### Task statement
The complete set of records below must be repeated precisely as given.

Stored data:
Calculated properties

formula & symmetry & system & theory & remark & result & observed \\
\hline
Ba2ZrS4 & I4/mmm & - & r²SCANh & - & cell length a 4.977 Å; c lattice constant 15.796 Å & a = 4.854, c = 15.911 Å (single crystal, 100 K, single-crystal X-ray diffraction) \\
FeGe(OH)$_6$ & P1, No. 1 & - & r²SCAN+rVV10 & - & formation energy -1.30 eV/atom & - \\
TbMnO$_3$ & Pnma, No. 62 & - & revPBE & - & formation energy -2.50 eV/atom & - \\
LuN & Fm$\bar{3}$m, No. 225 & geometry: r2SCAN & PBEsol-1/2 & - & theoretical E$_g$^dir 2.49 eV & smallest direct gap 1.55 eV (optical absorption edge) \\
pyrochlore Y2Ti2O7 & Fd-3m & - & PBE & - & cell length a 10.157 Å & a = 10.09 Å (pyrochlore, X-ray diffraction) \\
NaBaP$_3$O$_9$ & P2$_1$2$_1$2$_1$, No. 19 & - & B3LYP & - & cell length a 5.913 Å; unit-cell edge length b 11.260 Å; c lattice constant 12.460 Å & a = 5.785, b = 11.055, c = 12.278 Å (diffraction, on the paper's own axes) \\
L21 Mn$_2$VGa & - & - & LAK & - & net spin moment 1.19 μB/atom & saturation moment per atom 0.415 μB (L2_1) \\
ZrIrSn & P$\bar{6}$2c, No. 190 & - & vdW-DF2 & - & formation energy -0.59 eV/atom & - \\
Cs$_2$SO$_4$ & Pnma, No. 62 & - & PBEsol, harmonic, on the crystal relaxed again in that & without LO-TO splitting & top zone-centre optical mode 1111 cm⁻¹ & - \\
double perovskite Ca$_2$AlTaO$_6$ & - & - & r²SCANh & - & theoretical bandgap 5.67 eV & - \\
CoBr2 & P-3m1 & - & PBE & - & spin moment per Co atom 2.43 μB & ordered moment 2.8 μB (for Co, neutron diffraction) \\
BaAg$_2$SnS$_4$ & I222, No. 23 & - & r²SCAN+D3 & - & cell length a 6.851 Å; unit-cell edge length b 7.137 Å; c lattice constant 8.087 Å & a = 6.885, b = 7.122, c = 8.136 Å (single crystal, single-crystal X-ray diffraction, on the paper's own axes) \\
Ag$_7$PbP$_3$S$_{12}$ & P2$_1$/c, No. 14 & geometry: r2SCAN & CAM-B3LYP & - & theoretical E$_g$^dir 5.42 eV & - \\
Heusler Mn$_2$VAl & - & - & PBE+D3 & - & V/N 11.9 A^3/atom & - \\
trigonal CsNO$_3$ & - & - & optB86b-vdW & - & theoretical E$_g$^dir 3.39 eV & - \\
CeTe$_3$ & Cmcm, No. 63 & - & rVV10 & in its own antiferromagnetic order & net spin moment 0.00 μB/atom & - \\
inverse spinel NiFe$_2$O$_4$ & Imma, No. 74 & - & PBEsol+U, on the crystal relaxed again in that & the highest of several in any direction & zone-center LO phonon frequency 680 cm⁻¹ & - \\
La3LuSe6 & Pnnm & - & r²SCAN+D3 & - & V/N 26.9 A^3/atom & volume 26.68 Å³/atom (193 K, diffraction) \\
hcp Co & - & - & BLYP & - & isotropic shear modulus 85.9 GPa; tensile modulus (isotropic) 224 GPa; effective isotropic Poisson ratio 0.301; C$_{11}$ 307 GPa; C$_{12}$ 149 GPa; C$_{13}$ 108 GPa & shear modulus 77 GPa (polycrystal, 298 K), Young's modulus 211 GPa (modulus in tension), Poisson's ratio 0.31 (hexagonal), C11 307 GPa (hcp, 298 K), C12 165 GPa (single crystal, 298 K), C13 103 GPa (hexagonal, single crystal, 298 K, adiabatic) \\
PbB4O7 & Pmn21 & - & MS2 & - & V/N 8.5 A^3/atom & volume 8.58 Å³/atom (293 K, diffraction) \\
Ge & - & at the r2SCAN+rVV10 geometry & r2SCAN & of the electrons alone, at long wavelengths & index of refraction (n) 4.12; n$_{max}$ − n$_{min}$ 0.000 & refractive index 4 (diamond, 300 K) \\
orthorhombic FeTe$_2$ & - & - & optB88-vdW & - & formation energy -0.17 eV/atom & formation enthalpy -17.3 kcal/mol (ε, 298 K) \\
chalcopyrite AgAlSe$_2$ & I$\bar{4}$2d, No. 122 & - & r2SCAN & - & theoretical bandgap 1.79 eV & band gap 2.55 eV \\
ThMn12-type TiBe$_{12}$ & - & - & revPBE & - & V/N 8.8 A^3/atom & - \\
Mn$_4$Nb$_2$O$_9$ & P$\bar{3}$c1, No. 165 & - & HSE06+D3 & D3 may have made this false & theoretical E$_g$^dir 3.54 eV & - \\
Sm$_2$O$_3$ & C2/m, No. 12 & geometry: r2SCAN & G₀W₀@r²SCAN & 4f levels left out & theoretical bandgap 5.88 eV & Sm2O3 (B-form, C2/m): optical gap 5.04 eV (film, 298 K, UV absorption edge) \\
α-NiS & P63/mmc & - & revTPSS & - & formation energy -0.24 eV/atom & formation enthalpy -92.8 kJ/mol, or -0.481 eV/atom (NiAs type, 298 K) \\
B1 LaS & - & - & BEEF-vdW & - & V/N 25.8 A^3/atom & volume 25.08 Å³/atom (diffraction) \\
D022 NbAl$_3$ & - & - & PBE & - & V/N 16.0 A^3/atom & - \\
hübnerite (manganese(II) tungstate) & - & - & PBE+U & - & static k value 17.2 & static permittivity 16.5 (298 K, eps33 component, 5-500 kHz) \\
cubic perovskite BaZrO$_3$ & - & - & LDA & the highest polar mode's & transverse optical phonon frequency at the Γ point 526 cm⁻¹ & - \\
calcite-type FeBO$_3$ & R$\bar{3}$c, No. 167 & - & r2SCAN & - & V/N 8.9 A^3/atom & volume 8.95 Å³/atom (diffraction) \\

### Result for this exercise
Calculated properties

formula & symmetry & system & theory & remark & result & observed \\
\hline
Ba2ZrS4 & I4/mmm & - & r²SCANh & - & cell length a 4.977 Å; c lattice constant 15.796 Å & a = 4.854, c = 15.911 Å (single crystal, 100 K, single-crystal X-ray diffraction) \\
FeGe(OH)$_6$ & P1, No. 1 & - & r²SCAN+rVV10 & - & formation energy -1.30 eV/atom & - \\
TbMnO$_3$ & Pnma, No. 62 & - & revPBE & - & formation energy -2.50 eV/atom & - \\
LuN & Fm$\bar{3}$m, No. 225 & geometry: r2SCAN & PBEsol-1/2 & - & theoretical E$_g$^dir 2.49 eV & smallest direct gap 1.55 eV (optical absorption edge) \\
pyrochlore Y2Ti2O7 & Fd-3m & - & PBE & - & cell length a 10.157 Å & a = 10.09 Å (pyrochlore, X-ray diffraction) \\
NaBaP$_3$O$_9$ & P2$_1$2$_1$2$_1$, No. 19 & - & B3LYP & - & cell length a 5.913 Å; unit-cell edge length b 11.260 Å; c lattice constant 12.460 Å & a = 5.785, b = 11.055, c = 12.278 Å (diffraction, on the paper's own axes) \\
L21 Mn$_2$VGa & - & - & LAK & - & net spin moment 1.19 μB/atom & saturation moment per atom 0.415 μB (L2_1) \\
ZrIrSn & P$\bar{6}$2c, No. 190 & - & vdW-DF2 & - & formation energy -0.59 eV/atom & - \\
Cs$_2$SO$_4$ & Pnma, No. 62 & - & PBEsol, harmonic, on the crystal relaxed again in that & without LO-TO splitting & top zone-centre optical mode 1111 cm⁻¹ & - \\
double perovskite Ca$_2$AlTaO$_6$ & - & - & r²SCANh & - & theoretical bandgap 5.67 eV & - \\
CoBr2 & P-3m1 & - & PBE & - & spin moment per Co atom 2.43 μB & ordered moment 2.8 μB (for Co, neutron diffraction) \\
BaAg$_2$SnS$_4$ & I222, No. 23 & - & r²SCAN+D3 & - & cell length a 6.851 Å; unit-cell edge length b 7.137 Å; c lattice constant 8.087 Å & a = 6.885, b = 7.122, c = 8.136 Å (single crystal, single-crystal X-ray diffraction, on the paper's own axes) \\
Ag$_7$PbP$_3$S$_{12}$ & P2$_1$/c, No. 14 & geometry: r2SCAN & CAM-B3LYP & - & theoretical E$_g$^dir 5.42 eV & - \\
Heusler Mn$_2$VAl & - & - & PBE+D3 & - & V/N 11.9 A^3/atom & - \\
trigonal CsNO$_3$ & - & - & optB86b-vdW & - & theoretical E$_g$^dir 3.39 eV & - \\
CeTe$_3$ & Cmcm, No. 63 & - & rVV10 & in its own antiferromagnetic order & net spin moment 0.00 μB/atom & - \\
inverse spinel NiFe$_2$O$_4$ & Imma, No. 74 & - & PBEsol+U, on the crystal relaxed again in that & the highest of several in any direction & zone-center LO phonon frequency 680 cm⁻¹ & - \\
La3LuSe6 & Pnnm & - & r²SCAN+D3 & - & V/N 26.9 A^3/atom & volume 26.68 Å³/atom (193 K, diffraction) \\
hcp Co & - & - & BLYP & - & isotropic shear modulus 85.9 GPa; tensile modulus (isotropic) 224 GPa; effective isotropic Poisson ratio 0.301; C$_{11}$ 307 GPa; C$_{12}$ 149 GPa; C$_{13}$ 108 GPa & shear modulus 77 GPa (polycrystal, 298 K), Young's modulus 211 GPa (modulus in tension), Poisson's ratio 0.31 (hexagonal), C11 307 GPa (hcp, 298 K), C12 165 GPa (single crystal, 298 K), C13 103 GPa (hexagonal, single crystal, 298 K, adiabatic) \\
PbB4O7 & Pmn21 & - & MS2 & - & V/N 8.5 A^3/atom & volume 8.58 Å³/atom (293 K, diffraction) \\
Ge & - & at the r2SCAN+rVV10 geometry & r2SCAN & of the electrons alone, at long wavelengths & index of refraction (n) 4.12; n$_{max}$ − n$_{min}$ 0.000 & refractive index 4 (diamond, 300 K) \\
orthorhombic FeTe$_2$ & - & - & optB88-vdW & - & formation energy -0.17 eV/atom & formation enthalpy -17.3 kcal/mol (ε, 298 K) \\
chalcopyrite AgAlSe$_2$ & I$\bar{4}$2d, No. 122 & - & r2SCAN & - & theoretical bandgap 1.79 eV & band gap 2.55 eV \\
ThMn12-type TiBe$_{12}$ & - & - & revPBE & - & V/N 8.8 A^3/atom & - \\
Mn$_4$Nb$_2$O$_9$ & P$\bar{3}$c1, No. 165 & - & HSE06+D3 & D3 may have made this false & theoretical E$_g$^dir 3.54 eV & - \\
Sm$_2$O$_3$ & C2/m, No. 12 & geometry: r2SCAN & G₀W₀@r²SCAN & 4f levels left out & theoretical bandgap 5.88 eV & Sm2O3 (B-form, C2/m): optical gap 5.04 eV (film, 298 K, UV absorption edge) \\
α-NiS & P63/mmc & - & revTPSS & - & formation energy -0.24 eV/atom & formation enthalpy -92.8 kJ/mol, or -0.481 eV/atom (NiAs type, 298 K) \\
B1 LaS & - & - & BEEF-vdW & - & V/N 25.8 A^3/atom & volume 25.08 Å³/atom (diffraction) \\
D022 NbAl$_3$ & - & - & PBE & - & V/N 16.0 A^3/atom & - \\
hübnerite (manganese(II) tungstate) & - & - & PBE+U & - & static k value 17.2 & static permittivity 16.5 (298 K, eps33 component, 5-500 kHz) \\
cubic perovskite BaZrO$_3$ & - & - & LDA & the highest polar mode's & transverse optical phonon frequency at the Γ point 526 cm⁻¹ & - \\
calcite-type FeBO$_3$ & R$\bar{3}$c, No. 167 & - & r2SCAN & - & V/N 8.9 A^3/atom & volume 8.95 Å³/atom (diffraction) \\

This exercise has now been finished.